Let $E (n) = {x \in {1, \dots, 2^{n - 2}} : θ_{n - 1} (x) \neq θ_{n} (x)}$ , and let $E^{♯} (n) = E (n) \cap {1, \dots, 2^{N} - 2}$ where $N$ is the least natural number where $n \leq 3 \cdot 2^{N}$ and $T_{n} = {(x, θ_{n} (x)) : x \in E^{♯} (n)}$ . Then one can easily compute $A_{n}$ from $A_{n - 1}$ and the data $T_{n}$ by using Dougherty's algorithm. Now the only thing that we need to do is compute $T_{n}$ in the first place. It turns out that computing $T_{n}$ is quite easy except when $n$ is of the form $2^{r} + 1$ or $3 \cdot 2^{r} + 1$ for some $r$ . In the case, when $n = 2^{r} + 1$ or $n = 3 \cdot 2^{r} + 1$ , we initially set $T_{n}^{temp} = \emptyset .$ We then repeatedly modify $T_{n}^{temp}$ until we can no longer find any contradiction in the statement $T_{n} = T_{n}^{temp}$ . Computing $T_{n}$ essentially amounts to finding new elements in the set $E^{♯} (n)$ and we find new elements in $E^{♯} (n)$ using some form of machine learning.

In my calculation of $A_{768}$ , I used operations like bitwise AND, OR, and the bitwise majority operation to combine old elements in $E^{♯} (n)$ to find new elements in $E^{♯} (n)$ , and I also employed other techniques similar to this. I did not use any neural networks though, but using neural networks seems to be a reasonable strategy, but we need to use the right kinds of neural networks.

My idea is to use something similar to a CNN where the linear layers are not as general as possible, but the linear layers are structured in a way that reduces the number of weights and so that the structure of the linear layers is compatible with the structure in the data. The elements in $E^{♯} (n)$ belong to ${1, \dots, 2^{N}}$ and ${1, \dots, 2^{N}}$ has a natural tensor product structure. One can therefore consider $E^{♯} (n)$ to be a subset of $(R^{2})^{\otimes n}$ . Furthermore, a tuple of $r$ elements in $E^{♯} (n)$ can be considered as a subset of $(R^{2}))^{\otimes n} \otimes R^{r}$ . This means that the linear layers from $(R^{2}))^{\otimes n} \otimes R^{r}$ to $(R^{2}))^{\otimes n} \otimes R^{r}$ should be Kronecker products $A_{1} \otimes \dots \otimes A_{n + 1}$ or Kronecker sums $A_{1} \oplus \dots \oplus A_{n + 1}$ (it seems like Kronecker sums with residual layers would work better than Kronecker products). Recall that the Kronecker product and Kronecker sum of matrices $A, B$ are defined by setting $(A \otimes B) (u \otimes v) = A u \otimes B v$ and $A \oplus B = (A \otimes 1) + (1 \otimes B)$ respectively. Perhaps neural networks can be used to generate new elements in $E^{♯} (n)$ . These generative neural networks do not have to be too large nor do they have to be too accurate. A neural network that is 50 percent accurate will be better than a neural network that is 90 percent accurate but takes 10 times as long to compute and is much harder to retrain once most of the elements in $E^{♯} (n)$ have already been obtained and when the neural network has trouble finding new elements.

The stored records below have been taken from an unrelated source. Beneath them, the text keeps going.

Relaxed structures: Si0.96875Ge0.03125/Si0.875Ge0.125 on Si(001)

Each layer is strained to the substrate's lattice, and an alloy is one quasirandom cell.

A superlattice of the two layers (Ge6Si90), relaxed in r2SCAN:
96
Lattice="7.682 0 0 0 7.682 0 0 0 32.7479" pbc="T T T"
Si 7.679 0.001 0.671
Si 7.681 3.841 0.673
Si 3.843 3.865 0.69
Si 3.844 7.658 0.689
Si 1.917 3.845 2.038
Si 5.765 3.845 2.041
Si 1.917 7.679 2.029
Si 5.765 7.679 2.041
Si 1.92 1.915 3.389
Si 5.762 1.921 3.398
Si 1.917 5.767 3.395
Si 5.765 5.762 3.404
Si 0.004 1.917 4.754
Si 3.837 1.917 4.754
Si 0.004 5.766 4.76
Si 3.837 5.766 4.755
Si 0.001 0.002 6.125
Si 3.84 0.001 6.123
Si 0.024 3.84 6.103
Si 3.817 3.841 6.102
Si 1.921 0 7.485
Si 5.761 0 7.486
Si 1.921 3.841 7.484
Ge 5.761 3.841 7.484
Si 1.92 1.92 8.846
Si 1.92 5.762 8.845
Si 5.762 1.897 8.867
Si 5.761 5.786 8.867
Si 0.004 1.917 10.214
Si 3.837 1.917 10.213
Si 0.004 5.766 10.214
Si 3.837 5.766 10.214
Si 0.005 0 11.578
Si 3.835 0.001 11.577
Si 0 3.841 11.57
Si 3.841 3.84 11.569
Si 1.921 0.001 12.941
Si 5.761 0.001 12.931
Si 1.921 3.84 12.932
Si 5.761 3.84 12.93
Si 1.922 1.922 14.298
Si 5.76 1.921 14.294
Si 1.923 5.76 14.293
Si 5.759 5.761 14.289
Si 7.68 5.762 15.643
Si 3.843 1.92 15.655
Si 7.68 1.92 15.653
Si 3.843 5.762 15.654
Si 3.844 3.842 17.012
Si 7.679 3.847 17.004
Si 3.842 7.681 17.014
Si 7.681 7.676 17.006
Si 1.917 3.847 18.358
Si 5.765 3.845 18.372
Si 1.917 7.676 18.367
Si 5.765 7.677 18.372
Si 1.897 1.926 19.704
Si 5.785 1.92 19.721
Si 1.92 5.756 19.734
Si 5.762 5.761 19.743
Si 0.01 1.924 21.094
Ge 3.832 1.924 21.096
Si 0.004 5.757 21.098
Si 3.837 5.756 21.105
Si 0.029 7.68 22.444
Si 0.005 3.842 22.465
Si 3.836 3.86 22.493
Si 3.812 7.661 22.472
Ge 5.769 0.017 23.825
Si 1.913 3.848 23.848
Si 5.769 3.824 23.827
Si 1.913 7.675 23.847
Si 1.897 1.921 25.196
Si 5.786 1.945 25.217
Ge 5.765 5.735 25.247
Si 1.916 5.761 25.223
Si 0.006 1.925 26.589
Ge 3.836 1.925 26.591
Si 0.029 5.758 26.613
Si 3.811 5.758 26.616
Si 0.005 0.001 27.955
Si 0.01 3.841 27.963
Si 3.831 3.861 27.99
Si 3.836 7.663 27.982
Si 1.912 3.844 29.342
Si 5.77 3.849 29.323
Si 1.912 7.679 29.332
Si 5.77 7.674 29.322
Si 1.895 1.919 30.682
Si 5.787 1.921 30.667
Si 1.914 5.763 30.703
Si 5.768 5.762 30.697
Ge 3.845 1.92 32.055
Si 7.678 1.921 32.057
Si 3.843 5.762 32.056
Si 7.68 5.762 32.064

I also favor smaller neural networks because one can compute $A_{768}$ without using complicated techniques in the first place. I still need to figure out the rest of the details for the generative neural network that finds new elements of $E^{♯} (n)$ since I want it to be simple and easy to compute so that it is competitive with things like bitwise operations.

Problem: Translate Laver-like algebras into data (like sequences of vectors or matrices) into a form that machine learning models can work with.

Solution: The non-commutative polynomials $p_{0}, \dots, p_{n}$ are already in a form that is easier for machine learning algorithms to use. I was able to apply an algorithm that I originally developed for analyzing block ciphers in order to turn the non-commutative polynomials $p_{0}, \dots, p_{n}$ into unique sequences of real matrices $A_{0}, \dots, A_{n}$ (these real matrices do not seem to depend on the initialization since the gradient ascent always seems to converge to the same local maximum). One can then feed this sequence of real matrices $A_{0}, \dots, A_{n}$ into a transformer to solve whatever problem one wants to solve about Laver-like algebras. One can also represent a Laver-like algebra as a 2-dimensional image and then pass that image through a CNN to learn about the Laver-like algebra. This technique may only be used for Laver-like algebras that are small enough for CNNs to fully see, so I do not recommend CNNs for Laver-like algebras, but this is at least a proof-of-concept.

Problem: Estimate the number of small enough Laver-like algebras (up-to-critical equivalence) that satisfy certain properties.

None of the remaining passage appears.